Hugh Henry was born January, 1848, at Nacogdoches County, Texas, third son of W. D. Henry, a Georgian, and Levisa Hutton, a half-breed Creek. After the marriage of his parents they moved to Texas, in 1832, his mother dying in 1852. After the death of his mother Hugh remained in Eastern Texas with his grandmother about eleven years. When quite young he became a cowboy, attaching himself to Hart Bros.’ cow camp until the breaking out of the war, when he joined the Confederate service under General Terry, remaining in the service eight months. After this Hugh Henry became a frontiersman in earnest, driving stock between San Antonio, Tex., and St. Louis, Mo., which was a dangerous experiment in those days, yet he continued it for three successive summers, when he went upon the buffalo range, hunting these animals for their hides for a term of one year. The buffalo becoming scarce, Mr. Henry came back to the nation and allied himself with the Grayson Cattle Company, working for them for thirteen years, ending May 15, 1891. He now owns about 300 head of cattle, 450 acres of improved farm (valley prairie) land, 21 head of ponies, 100 head of hogs, and 4,000 bushels of corn (made this season). He has a good home, containing comfortable house, orchard and garden.
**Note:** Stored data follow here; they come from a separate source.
Computed values

AlCl3 [R-3c] | DFT-r2SCAN | volume 20.3 Å^3/atom; vs expt.: AlCl3 (C2/m): volume = 22.09 Å³/atom (diffraction)
tetragonal In4P3As [P-4m2, No. 115] | AM05 | ΔHf -0.21 eV per atom
AgLi7O4 [R-3m] | DFT-PBE (remark: doubtful) | electron band mass 0.86 m_e
AsNbO4 [Pna21] | revPBE | electron band mass 3.13 m_e
trigonal InGa2Sb3 [P3m1, No. 156] | DFT (LDA) | volume 29.8 Å^3/atom
hexagonal NdMnSn [P6_3mc, No. 186] | DFT-PBE | volume 24.4 Å^3/atom
hexagonal InSe [P6_3/mmc, No. 194] | PBEsol+D3(BJ) | DOS at EF 0.297 states/eV per atom | average Fermi velocity 8.146 10⁵ m/s
trigonal AlCu2InO4 [P-3m1, No. 164] | r²SCAN+D3(BJ) (remark: doubtful) | mh* (harmonic average over directions) 3.367 m_e
Fe5Co4Ni [Cmmm], +1.6% biaxial strain in the (001) plane | DFT-PBEsol | magnetization M 2.12 Bohr magnetons per atom; vs expt.: unstrained Fe5Co4Ni (alloy, Im-3m): saturation moment per atom = 2.126 μB (300 K, VSM saturation at room temperature)
rhombohedral B6P [R-3m, No. 166] | DFT-PBE (remark: doubtful) | mh* (harmonic average over directions) 0.715 m_e
K3CuCr2O8 [P-3m1] | DFT-PBE (remark: doubtful: it includes the strain energy of another functional's geometry) | ΔHf -1.78 eV per atom
tetragonal WCo3PtFe3 [P-4m2, No. 115] | MACE-MPA-0 (machine-learned potential) | B0 192 GPa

Computed values

| Crystal | System | Method | Remark | Arrhenius activation energy at 400 °C, relative to the adsorbed state [eV] | log10 k_fwd (k_fwd in s⁻¹, adsorbed reactant) at 400 °C | log10 of the reverse rate constant in s⁻¹ at 400 °C | log10 of the reactive sticking probability at 400 °C |
|---|---|---|---|---|---|---|---|
| amorphous SiO2 surface bearing 4.1 OH groups per nm² | reaction O-H* + MoCl5 → O-MoCl4* + HCl at a full inhibitor layer of butyl(dimethylamino)dimethylsilane (bound by SiMe2(nBu)(NMe2) + H* → SiC6H15* + C2H7N; 2.1 per nm²), surface cell area 1.45 nm², p = 10 Pa | transition-state theory on rev-vdW-DF2//r2SCAN+rVV10 | not checked against measurements; from a constrained structure, not a true saddle; one patch of a glass that a learned potential made; the slab has a lower form; with estimated vibrations | 1.17 | 3.4 | 11.2 | -9.7 |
Simulation summary

Task: estimate the DFT-r2SCAN result for InGa₄As₅ [I4̄m2].
Answer: D_calc 5.352 g cm⁻³, average distance from each atom to its closest neighbor 2.478 Å, cell parameter a 4.066 Å, lattice parameter c 28.84 Å and average distance from the As site to its 4 nearest neighbors 2.494 Å

Q: What does BLYP give for Cs₃Na₃P₂ [R3̄m]?
A: The volume is 42.4 Å³ per atom.

Q: What does DFT-PBEsol give for SnSi4O9 [C2]?
A: The orientationally averaged effective hole mass (harmonic average) is 2.831 m₀, the modulus of rigidity (Hill average) is 65.24 GPa, the E_VRH is 166.8 GPa, the Poisson's ratio (Voigt–Reuss–Hill average) is 0.278 and the polycrystalline P-wave velocity is 7.284 km s⁻¹.

Task: estimate the r²SCAN+rVV10 result for Sn₂TiS₃Se₃ [P3m1] (P = 0.5 GPa).
Answer: ΔV/V0 -1.687 %

Q: What does HISS+SOC give for rock-salt SnTe [Fm-3m] (+1% uniaxial strain along [110])?
A: The computed energy band gap is 0.00 eV.
Measurements on unstrained SnTe (NaCl type, Fm-3m) find a band gap of 0.3 eV.

Task: estimate the DFT-HSE06 result for Cu₃PSe₄ [P4̄3m] (under biaxial strain of -1% in the (001) plane).
Answer: volume 20.6 Å³ per atom
When unstrained Cu3PSe4 (Pmn21) is measured, the volume is 20.45 Å³/atom (diffraction).

Task: estimate the PET-OMat-S (machine-learned potential) result for delafossite PdCoO₂ (under uniaxial strain of +1.5% in the [0001] direction).
Answer: E_strain 3.294 meV/atom and uniaxial stress (tension positive) 6.691 GPa

Task: estimate the DFT-HSE06 result for VPdAl₂ [P4/mmm].
Answer: incompressibility 160 GPa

DFT results

## Ir (space group Fm-3m), free-standing 1.16 nm thick (100) film, 6 atomic layers, with 6.7 F atoms/nm² adsorbed in an ordered layer on the top face, 300 K, current along [001]
PBEsol + non-self-consistent spin-orbit coupling on rescaled r2SCAN geometries results
remark: not checked against measurements
ballistic conductance divided by width (Gb/W): 17.1 G₀/nm
specific ballistic conductance Gb/A: 1.15 ×10¹⁵ S/m²
area-normalized ballistic conductance relative to bulk: 0.591
σ/σ_bulk (same constant τ): 0.357
G_bal/G_bal,clean along the same crystal direction: 0.755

Simulation summary

rhombohedral Cd3HgS2Se2 (space group R3m, No. 160), biaxial ε_∥ = +0.8%, (11-20) plane by HSE -> computed band gap 1.1 eV
tetragonal MgZn2HgTe4 (space group I-4, No. 82) by evGW0@r²SCAN -> computed band gap 2.1 eV
AlB2-type tantalum diboride (space group P6/mmm, No. 191), -1.5% [0001] uniaxial strain by GGA-PBEsol -> computed band gap 0.0 eV [measured: unstrained TaB2 (P6/mmm): band gap 0 eV (metallic, no gap)]
Ru3Ag2Cu2 (space group I4mm) by TPSS -> computed band gap 0.0 eV
tetragonal Sr2CuInO3S (space group P4/nmm, No. 129) by HSE -> computed band gap 2.0 eV [measured: band gap 2.29 eV (powder, diffuse reflectance)]
monoclinic ordered Ga0.5Al0.5N (space group Cm, No. 8), biaxially strained by -2.4% in the (001) plane, cell otherwise fixed by LDA -> computed band gap 3.4 eV
tetragonal NaCu2VSe4 (space group P-42m, No. 111) by SCAN -> computed band gap 0.9 eV
monoclinic Ag8InSn2 (space group C2/m, No. 12) by GGA-PBEsol -> computed band gap 0.0 eV
tetragonal Cd2NF (space group I41/amd, No. 141) by HSE -> computed band gap 0.0 eV [measured: Cd2NF (alloy, Fm-3m): optical gap 2.48 eV (298 K, UV-vis diffuse reflectance)]
orthorhombic Mo3SiC (space group Cmcm, No. 63), in the unit cell of Ta3SiC by GGA-PBEsol -> computed band gap 0.0 eV
CoGe4 (space group P3121), on the lattice of RuGe4 by HSE -> computed band gap 0.0 eV
Co2B (space group I4/mcm), -0.5% uniaxial strain along [110] by HSE12s (remark: doubtful: it relaxed to a cell whose proportions differ from the given one's by over 8%) -> computed band gap 0.0 eV [measured: unstrained Co2B (I4/mcm): band gap 0 eV (a metal, no gap)]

Simulation summary

monoclinic Fe4Pt3Pd2 (space group #12), (001) surface plane, 7.7 Å thick film by HSE12s -> net spin moment 1.7 μB per atom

He was married to Miss Anne Dickerson, of Texas, in 1871, and had three children: James, aged eighteen years; Levisa, aged seventeen years, and Luella, aged nine years. His wife died in August, 1883, and two years later he married Mittie Exon, a white woman, who came to this country from Missouri, by whom he had three children: Patrick, aged over five years; Mack, aged three years, and Annie May, aged six or eight months. Mr. Henry is about six feet in height, of robust build, and weighs 172 pounds, showing little of the aborigine in his appearance. Mr. Henry is one of the most experienced cowhands in his country.